Well, we had a beautiful day yesterday to ride the bike and get a few more miles on it before changing the oil – once again. I was hard-pressed to come up with a preplanned trip and decided to just start riding and see where I wound up. From here (Pryor), I rode to Mohawk Park in Tulsa and sat under a pavilion in the park close to where Mohawk Lake skirts the property. The place has changed quite a bit since I lived in Tulsa many, many moons ago and much of the area has had access restricted by vehicles. Now, what used to be accessible from a car or truck can only be accessed by foot. Back in the day, it was rumored that much of this area was used by alternate life-styled individuals to hook up and have amorous encounters. I really had no idea, or maybe just forgotten, that this might still be the case. While I sat under the pavilion and talked with my wife on the phone, I noticed many incursions by different vehicles through the parking lot. The routine seemed to be the same and the vehicle would drive in where the driver was able to see the pavilion, they would then make a circle through the lot and then exit to the road they drove in on. At that point, there weren’t any of the same vehicles that made the circle and all were different. I became increasingly uncomfortable in this setting, not because of being a hater but because of not wanting the wrong signals to be broadcast to those “cruising” the parking lot. I stayed all of about 10 minutes there before moving on. From Mohawk Park I took highway 11 past the airport, to I-244, and on to U.S. 169 north. I traveled up through Owasso and then exited on the “West 20” toward Collinsville. I use to drive this route when I worked in Bartlesville but never on a motorcycle. I was curious to retrace the path on my two-wheeled steed. I stayed on West 20 until I came to highway 75 and took the north ramp towards Bartlesville.

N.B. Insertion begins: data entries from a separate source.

and Stesmans, 2000), and MgO's barriers on GaN are 2.3 eV for holes and 0.1 for electrons, against a measured 1.2 and 2.8 (Supardan and colleagues, 2019)."], "quench_ps": 14.1, "partly_crystallised": false, "strongest_bragg_peak_of_the_cations": 0.301, "barriers_ev": {"electrons": 0.585, "holes": -0.452}, "r2scan_gap_at_one_k_point_ev": 1.439, "largest_force_left_ev_angstrom": 0.307, "structure_from_learned_potential": {"lattice_angstrom": [[9.567, 5.524, 0.0], [-9.567, 5.524, 0.0], [0.0, 0.0, 47.256]], "sites_fractional": [["Ga", 0.9969, 0.5006, 0.5937], ["Ga", 0.1669, 0.8318, 0.5931], ["Ga", 0.9974, 0.0001, 0.5933], ["Ga", 0.1667, 0.3313, 0.5931], ["Ga", 0.3303, 0.6648, 0.5922], ["Ga", 0.3287, 0.1618, 0.5939], ["Ga", 0.4957, 0.4982, 0.5918], ["Ga", 0.6679, 0.8347, 0.5917], ["Ga", 0.4981, 0.0014, 0.5939], ["Ga", 0.6653, 0.3326, 0.5942], ["Ga", 0.8305, 0.664, 0.5928], ["Ga", 0.8289, 0.166, 0.5943], ["N", 0.1636, 0.665, 0.5792], ["N", 0.332, 0.998, 0.5796], ["N", 0.1646, 0.1644, 0.5792], ["N", 0.3297, 0.4986, 0.5793], ["N", 0.4985, 0.8342, 0.5808], ["N", 0.4967, 0.3299, 0.581], ["N", 0.6653, 0.6652, 0.579], ["N", 0.8335, 0.0032, 0.5799], ["N", 0.6637, 0.1663, 0.58], ["N", 0.8299, 0.498, 0.5796], ["N", 0.9986, 0.8324, 0.5812], ["N", 0.9982, 0.3326, 0.5816], ["Ga", 0.1659, 0.6664, 0.5384], ["Ga", 0.3334, 0.9999, 0.5386], ["Ga", 0.1667, 0.1663, 0.5385], ["Ga", 0.3326, 0.4996, 0.5382], ["Ga", 0.4997, 0.8339, 0.5388], ["Ga", 0.4998, 0.3324, 0.5391], ["Ga", 0.6668, 0.6664, 0.5382], ["Ga", 0.8339, 0.0012, 0.5386], ["Ga", 0.6663, 0.1667, 0.5388], ["Ga", 0.8328, 0.4995, 0.5386], ["Ga", 0.0, 0.8333, 0.539], ["Ga", 0.9997, 0.3332, 0.5393], ["N", 0.0, 0.5, 0.5252], ["N", 0.1667, 0.8333, 0.5252], ["N", 0.0, 0.0, 0.5252], ["N", 0.1667, 0.3333, 0.5252], ["N", 0.3333, 0.6667, 0.5252], ["N", 0.3333, 0.1667, 0.5252], ["N", 0.5, 0.5, 0.5252], ["N", 0.6667, 0.8333, 0.5252], ["N", 0.5, 0.0, 0.5252], ["N", 0.6667, 0.3333, 0.5252], ["N", 0.8333, 0.6667, 0.5252], ["N", 0.8333, 0.1667, 0.5252], ["Ga", 0.0, 0.5, 0.4838], ["Ga", 0.1667, 0.8333, 0.4838], ["Ga", 0.0, 0.0, 0.4838], ["Ga", 0.1667, 0.3333, 0.4838], ["Ga", 0.3333, 0.6667, 0.4838], ["Ga", 0.3333, 0.1667, 0.4838], ["Ga", 0.5, 0.5, 0.4838], ["Ga", 0.6667, 0.8333, 0.4838], ["Ga", 0.5, 0.0, 0.4838], ["Ga", 0.6667, 0.3333, 0.4838], ["Ga", 0.8333, 0.6667, 0.4838], ["Ga", 0.8333, 0.1667, 0.4838], ["N", 0.1667, 0.6667, 0.4703], ["N", 0.3333, 1.0, 0.4703], ["N", 0.1667, 0.1667, 0.4703], ["N", 0.3333, 0.5, 0.4703], ["N", 0.5, 0.8333, 0.4703], ["N", 0.5, 0.3333, 0.4703], ["N", 0.6667, 0.6667, 0.4703], ["N", 0.8333, 1.0, 0.4703], ["N", 0.6667, 0.1667, 0.4703], ["N", 0.8333, 0.5, 0.4703], ["N", 0.0, 0.8333, 0.4703], ["N", 1.0, 0.3333, 0.4703], ["Ga", 0.1667, 0.6667, 0.4289], ["Ga", 0.3333, 1.0, 0.4289], ["Ga", 0.1667, 0.1667, 0.4289], ["Ga", 0.3333, 0.5, 0.4289], ["Ga", 0.5, 0.8333, 0.4289], ["Ga", 0.5, 0.3333, 0.4289], ["Ga", 0.6667, 0.6667, 0.4289], ["Ga", 0.8333, 1.0, 0.4289], ["Ga", 0.6667, 0.1667, 0.4289], ["Ga", 0.8333, 0.5, 0.4289], ["Ga", 0.0, 0.8333, 0.4289], ["Ga", 1.0, 0.3333, 0.4289], ["N", 0.0, 0.5, 0.4153], ["N", 0.1667, 0.8333, 0.4153], ["N", 0.0, 0.0, 0.4153], ["N", 0.1667, 0.3333, 0.4153], ["N", 0.3333, 0.6667, 0.4153], ["N", 0.3333, 0.1667, 0.4153], ["N", 0.5, 0.5, 0.4153], ["N", 0.6667, 0.8333, 0.4153], ["N", 0.5, 0.0, 0.4153], ["N", 0.6667, 0.3333, 0.4153], ["N", 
then relaxed all but the semiconductor's middle in r²SCAN (PAW, 480 eV). A barrier joins r²SCAN's Fermi level to the bulk's HSE06 band edges through the electrostatic potential in that middle, with spin–orbit coupling in the valence edge. It and the interface energy are means of the cell's two interfaces. The interface energy is against the bulk semiconductor and the strained contact, whose strain energy is the learned potential's, at the chemical potentials given, which are in the middle of any range that is left free, and against the pure element for any added atoms. That with no reservoir has each cell at the potentials that favour it least, of those that the two crystals allow. A relaxation has settled once its forces are under 0.12 eV/Å and the next step promises under 0.03 eV, or once they are under 0.35 eV/Å and two steps have gained under 0.03 eV.", "check_against_measurements": {"summary": "This method failed its comparison with measurements on such contacts. Against 47 published barriers of cleanly laid contacts on III–V crystals, nearly all pure metals and two on an antimony-covered face, it was 0.30 eV off (root mean square), and 0.19 eV too low on average. The difference between two contacts on one crystal was 0.22 eV off, which is worse than the 0.17 eV of predicting none, though the difference between two semiconductors under one metal did beat that. These compounds, the ordered alloys and interface energies are unchecked. So these values are this method's, and aren't known to be a real contact's.", "properties": {}}, "notes": ["every interface is clean and at 0 K; the search lets the outer 3 to 4 Å of each crystal mix, which for a reactive metal can take up most or all of the contact, as that may be only 11 Å thick", "the search is short and can miss the lowest arrangement, and the barriers have no image lowering or band bending", "the k-mesh is shifted to leave out the zone's centre, so states at a band's very edge aren't sampled; a negative barrier means that the Fermi level lies in the band, and its size is rough", "VASP supplied the band edges' small steps from the k-mesh to the true extrema, and the spin–orbit shift", "the comparison with measurements above has no II–VI crystal; in a separate one, electron barriers on ZnS, ZnTe and CdTe were nearly 0.4 eV too low"], "electron_barrier_eV": 1.68, "hole_barrier_eV": 0.61, "hse06_band_gap_eV": 2.29, "interface_energy_J_per_m2": 0.79, "interface_energy_with_no_reservoir_J_per_m2": 1.03, "values_are": "means over the cells", "cells_without_a_result": 0, "barrier_standard_error_eV": 0.08, "barrier_standard_error_is": "from these cells' scatter", "chemical_potentials_against_the_elements_eV": {"Zn": -0.85, "Se": -0.85, "Pd": -0.36, "Te": -0.36}, "cells": [{"contact_face": "(10-11)", "contact_strains_percent": [2.3, -3.2], "area_angstrom2": 112.4, "formula": "Pd35Se56Te40Zn59", "electron_barrier_eV": 1.59, "hole_barrier_eV": 0.7, "interface_energy_J_per_m2": 0.72, "k_mesh": [4, 2, 1], "largest_force_eV_per_angstrom": 0.065, "relaxation_settled": true, "thickest_mixed_layer_angstrom": 0.0, "contact_atoms": 75, "contact_atoms_over_3.6_angstrom_from_the_semiconductors": 55, "structure_from_the_learned_potential": {"lattice_angstrom": [[4.007, 8.015, 0.0], [-12.022, 4.007, 0.0], [-7.433, -2.379, 39.107]], "species": ["Te", "Te", "Te", "Te", "Pd", "Pd", "Pd", "Pd", "Te", "Te", "Pd", "Pd", "Te", "Te", "Pd", "Pd", "Te", "Te", "Te", "Te", "Zn", "Zn", "Zn", "Zn", "Zn", "Se", "Se", "Se", "Se", "Se", "Se", "Se", "Zn", "Zn", "Zn", "Zn", "Zn", "Zn", "Zn", "Se", "Se", "Se", "Se", "Se", "Se", "Se", "Zn", "Zn", "Zn", "Zn", 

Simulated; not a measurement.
{"formula": "MoSe2", "space_group": "P6_3/mmc", "property": "a dopant's or impurity's charge states, levels and formation energy", "of": {"defect": "Ru on Mo's site"}, "series": ["Guests on Mo's site in MoSe2 (P6_3/mmc)", "Ru on Mo's site in different crystals"], "results": {"r²SCAN+rVV10": {"method": {"name": "r²SCAN+rVV10 supercell at one k-point, searched from several starting structures in PBEsol, corrected for its size, and set against HSE06's band edges, with the energies of the states that are stable or nearly so from a larger supercell of 114 atoms at four k-points", "program": "VASP 6.6.1 for the supercells and the alignment of the band edges, and our DFT code for the host's permittivities, gap in HSE06 and competing phases, with our own scripts for the search, the relaxations and the size correction", "known_error": "As it's run here, against 33 measured levels of 4d and 5d metals on a site (21 in Si or Ge), this method was 0.18 eV off on average, or 14% of the gap (35% at worst), and mostly too high, where guessing mid-gap is 26% off. Any that it didn't find in the gap (5) count as at its edge. That passed our mark. The tests of the method as it's run here weren't blind: the calculation, and our rules for which values count, were refined after results on those cases had been seen, though nothing was fitted to them. Formation energies were checked only for 8 interstitial 3d metals in Si, and were 0.43 eV (16%) from measured ones on average, and mostly too low.", "formation_energies": "They are VASP's, all shifted by under 0.01 eV, which is our DFT code's difference from it on single points at a charge of 0, each with its own elements. That is because VASP's PAW files here are lighter."}, "values": {"host_band_gap_in_HSE06_eV": 1.39, "stable_charges": [2, 1, 0, -1], "transition_levels": [{"charges": "+2/+1", "above_valence_band_eV": 0.16, "below_conduction_band_eV": 1.23}, {"charges": "+1/0", "above_valence_band_eV": 0.62, "below_conduction_band_eV": 0.78}, {"charges": "0/-1", "above_valence_band_eV": 1.21, "below_conduction_band_eV": 0.19}], "formation_energy_with_fermi_level_at_valence_band_top_eV": {"+2": 0.93, "+1": 1.09, "0": 1.71, "-1": 2.91, "-2": 4.78}, "formation_energy_with_fermi_level_in_mid_gap_eV": 1.71, "growth_for_these_energies": {"favours_the_defect": "most", "chemical_potentials_from_elements_at_0_K_eV": {"Ru": -1.64, "Mo": -2.27}, "in_equilibrium_with": ["solid RuSe₂ from the Materials Project"]}, "unpaired_electrons": {"+2": 0, "+1": 1, "0": 0, "-1": 1}, "capture_of_a_carrier": {"check_of_the_relaxation_energy": {"method": "r²SCAN+rVV10 in VASP, on its own structures, corrected for each cell's size", "in_the_first_supercell_at_one_k_point_eV": 0.14, "in_114_atoms_with_four_k_points_eV": 0.16}, "charge_before": 1, "captures": "electron", "zero_phonon_line_eV": 0.78, "relaxation_energy_eV": 0.14, "mean_phonon_energy_meV": 20, "huang_rhys_factor": 7.0, "classical_barrier_to_nonradiative_capture_eV": 0.71, "emission_peak_if_radiative_eV": 0.63, "emission_width_at_300_K_eV": 0.21}}, "bader_charges": {"method": "Bader's partition of r²SCAN+rVV10's density in our DFT code, on VASP's structures and spins, in units of e. They are usually much smaller than formal charges.", "by_the_cell's_charge": {"+2": {"guest": 0.35, "atom_that_it_replaces": 1.07, "nearest_neighbours": [{"element": "Se", "count": 6, "mean_charge": -0.34, "in_the_perfect_crystal": -0.53}]}, "+1": {"guest": 0.36, "atom_that_it_replaces": 1.07, "nearest_neighbours": [{"element": "Se", "count": 6, "mean_charge": -0.38, "in_the_perfect_crystal": -0.53}]}, "0": {"guest": 0.33, "atom_that_it_replaces": 1.07, "nearest_neighbours": [{"element": "Se", "count": 6, "mean_charge": -0.41, "in_the_perfect_crystal": -0.53}]}, "−1": {"guest": 0.35, "atom_that_it_replaces": 1.07, "nearest_neighbours": [{"element": "Se", "count": 6, "mean_charge": -0.46, "in_the_perfect_crystal": -0.53}]}}}, "second_code": {"method": "Our DFT code repeated the stable states in r²SCAN+rVV10 as single points on VASP's structures and spins, with its own PAW files and its own energies of the elements. It then searched each for a lower electronic state, with the spin free and the atoms held. The structures, the band edges, any change in a larger supercell and any hydrogen-like estimate are taken from the first calculation, so those aren't checked.", "levels_above_valence_band": {"(+2/+1)": {"VASP_eV": 0.16, "dft_eV": 0.17, "difference_as_percent_of_the_gap": 0.4}, "(+1/0)": {"VASP_eV": 0.62, "dft_eV": 0.63, "difference_as_percent_of_the_gap": 0.6}, "(0/−1)": {"VASP_eV": 1.21, "dft_eV": 1.21, "difference_as_percent_of_the_gap": 0.5}}, "formation_energy_from_the_elements_in_mid_gap": {"VASP_eV": 2.33, "dft_eV": 2.33, "difference_as_percent": -0.1}, "search_by_charge": {"+2": "It found no state more than 0.05 eV lower.", "+1": "It found no state more than 0.05 eV lower.", "0": "It found no state more than 0.05 eV lower.", "−1": "It found no state more than 0.05 eV lower."}}, "g0w0": {"method": "Our DFT code ran G₀W₀ from r²SCAN, without spin–orbit coupling, on the host's own cell, with a k-mesh of 5×5×2, and on the defect's closed shells, with the supercell's 54 sites and one k-point. A closed shell's quasiparticle gives the level with the atoms held, and our own code corrects that for the cell's size, taking its charge as a point. VASP's energy of the relaxation that follows is added where an electron leaves, and subtracted where one arrives. A level that takes several electrons at once is the mean of its steps. These levels weren't converged in the cell's size or checked against measurements, and a d or f level can depend strongly on the functional from which G₀W₀ starts.", "host's_gap_eV": 1.3, "levels": {"(+2/+1)": {"r²SCAN+rVV10's_level_as_percent_of_HSE06's_gap": 11, "G₀W₀'s_level_above_its_valence_band_eV": 0.05, "as_percent_of_its_gap": 4, "steps": [{"from_charge": 2, "to_charge": 1, "G₀W₀'s_level_with_the_atoms_held_eV": 0.09, "r²SCAN+rVV10's_relaxation_energy_eV": 0.13, "change_in_a_larger_supercell_eV": 0.08}]}, "(+1/0)": {"r²SCAN+rVV10's_level_as_percent_of_HSE06's_gap": 44, "G₀W₀'s_level_above_its_valence_band_eV": 0.55, "as_percent_of_its_gap": 43, "steps": [{"from_charge": 0, "to_charge": 1, "G₀W₀'s_level_with_the_atoms_held_eV": 0.32, "r²SCAN+rVV10's_relaxation_energy_eV": 0.18, "change_in_a_larger_supercell_eV": 0.06}]}, "(0/−1)": {"r²SCAN+rVV10's_level_as_percent_of_HSE06's_gap": 87, "G₀W₀'s_level_above_its_valence_band_eV": 1.19, "as_percent_of_its_gap": 92, "steps": [{"from_charge": 0, "to_charge": -1, "G₀W₀'s_level_with_the_atoms_held_eV": 1.31, "r²SCAN+rVV10's_relaxation_energy_eV": 0.06, "change_in_a_larger_supercell_eV": -0.06}]}}}}, "HSE06": {"method": {"name": "HSE06 supercell at one k-point, with the atoms relaxed from where r²SCAN+rVV10 left them after a search in PBEsol, and corrected for its size, with r²SCAN+rVV10's changes of energy in a larger supercell of 114 atoms at four k-points", "program": "Our DFT code, after the semilocal runs in VASP 6.6.1, with our own scripts for the search, the relaxations and the size correction", "known_error": "As it's run here, against 33 measured levels of 4d and 5d metals on a site (21 in Si or Ge), this method was 0.12 eV off on average, or 10% of the gap (32% at worst), and mostly too high, where guessing mid-gap is 26% off. Any that it didn't find in the gap (6) count as at its edge. That passed our mark. The tests of the method as it's run here weren't blind: the calculation, and our rules for which values count, were refined after results on those cases had been seen, though nothing was fitted to them."}, "values": {"host_band_gap_eV": 1.41, "stable_charges": [1, 0, -1], "transition_levels": [{"charges": "+1/0", "above_valence_band_eV": 0.45, "below_conduction_band_eV": 0.96}, {"charges": "0/-1", "above_valence_band_eV": 1.16, "below_conduction_band_eV": 0.25}], "capture_of_a_carrier": {"check_of_the_relaxation_energy": {"method": "r²SCAN+rVV10 in VASP, on its own structures, corrected for each cell's size", "in_the_first_supercell_at_one_k_point_eV": 0.14, "in_114_atoms_with_four_k_points_eV": 0.16}, "charge_before": 1, "captures": "electron", "zero_phonon_line_eV": 0.96, "relaxation_energy_eV": 0.19, "mean_phonon_energy_meV": 20, "huang_rhys_factor": 9.7, "classical_barrier_to_nonradiative_capture_eV": 0.76, "emission_peak_if_radiative_eV": 0.77, "emission_width_at_300_K_eV": 0.24}}, "second_code": {"method": "For a random sample, VASP repeated this study in HSE06 with its own PAW files, from the same structures of r²SCAN's, which it relaxed. It shares the host's gap before the atoms relax, the step from the supercell's k-point to the valence-band top, the permittivity and r²SCAN's changes in a larger supercell. It tried only the spins that r²SCAN had, and made no search for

The highway riding on the bike showed me how comfortable (or not) it would be on longer trips and I found out that I probably would need a better seat for these cross-country excursions. By the time I had reached Bartlesville, my butt needed a well-deserved break! I took the east 60 route towards Nowata and finally stopped to get some gas before leaving Bartlesville. I noticed that there had been a lot of improvements to the west 60 route and a lot of the road between Bartlesville and Nowata had been updated. I liked it very much!

Continuing through Nowata on west 60, I traveled that stretch of highway that is truly less. There were not many vehicles on this road and only two other motorcycles. (Although I did see a Yamaha Roadstar for sale at the gas station just before leaving Nowata. I need to get back there for a little more research.) Highway 60 passes over 28 and the exit to Chelsea and meets back up with Route 66 just west of Vinita. Also, highway 69 intersects at this point and bends southward toward Big Cabin, Adair, and Pryor. Once I hit highway 69, I knew I was in the home stretch. Overall, I drove 155 miles round trip and spent about three hours in the saddle. The bike ran like a champ and I can definitely tell the difference between the old motor and the new and improved version. As I have mentioned, I need to really invest in a good seat for longer rides, but this three-hour trip was not too bad and I found it (as always) most enjoyable!